The dominating watch-towers built into the side of the West Bank barrier look-out over a piece of waste-ground. Streaks of red-paint run down the side of them, like blood running down grey concrete skin. On the hill opposite stands a mass of two-storey concrete houses — the Aida refugee camp — living under the shadow of the winding walls of this barrier of segregation. The camp was established in 1950 by the United Nations Relief & Works Agency (UNRWA) to cope with Palestinians fleeing from the newly-created Israeli state.

Across this waste-land walked Muhammad-Ali, a 48 year-old Palestinian who lives in the camp. He explains that last year, on this piece of land, four children playing here were shot by Israeli soldiers from the watch-tower. The image of the paint running down them suddenly represents the bloody repression which is issued from within their walls.

We walk across to Muhammad’s house in the camp as he explains that soldiers regularly leave their concrete enclosure at night, coming into the camps at two or three o’ clock in the morning, hammering on doors. They force people out into the street — children are crying as they are made to stand outside in the cold & the rain — and their houses are searched. The lump on his 76 year-old mother’s wrist is a reminder of the night, seven years ago, when she was thrown to the ground, breaking her wrist. She still has pain in her shoulder. People here are scared every night when they go to bed.

The camp is severely overcrowded — in 2006 it was estimated to have a population of 3,260 refugees, covering an area of 0.71 square kilometres — although it has not been able to expand significantly since its creation sixty years ago. The buildings are limited to two-storeys. Thirty-one people live in the three rooms of Muhammad’s family’s house.

In the summer, there are shortages of water, and the sewage and water networks in the camp are poor. There is no ground on which they can grow food, yet the on other side of the wall I can see open hillsides rolling below the Israeli settlements.

Unemployment is also a major problem. The UNRWA quotes unemployment at 43%, and is “affected by the increased inaccessibility of the Israeli labour market”. Muhammad explains that he used to work as a mechanic, but with the creation of the wall, he lost his job as he could not travel there. The UNRWA try to provide some employment — such as street-cleaning — but there are not enough jobs. Once you sign-up, it may be possible to work for one, two or three months in a year, but this is all. He would like just a small amount of money with which he could start a shop, selling fruit & vegetables, but right now, it is hard enough finding money to buy food for his family.

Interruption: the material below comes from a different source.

Simulation summary

compound; symmetry; system; functional; remark; result; measured
orthorhombic Ni3Co3Ga2; Pmmm; under biaxial strain of +1.2% in the (001) plane; DFT (PBEsol); -; net spin moment 0.61 μB per atom; -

Despite the hardship that they face, his family were incredibly friendly, welcoming and hospitable. As they served tea, and sent-out a child in search of biscuits, I felt incredibly guilty taking the food of these people who struggle for their daily existence. But trying to refuse offers of food and drink in Arab cultures is impossible. Offering money to them is offensive.

Back in the hostel that night, people would ask “have you had a nice day”. I didn’t know how to reply.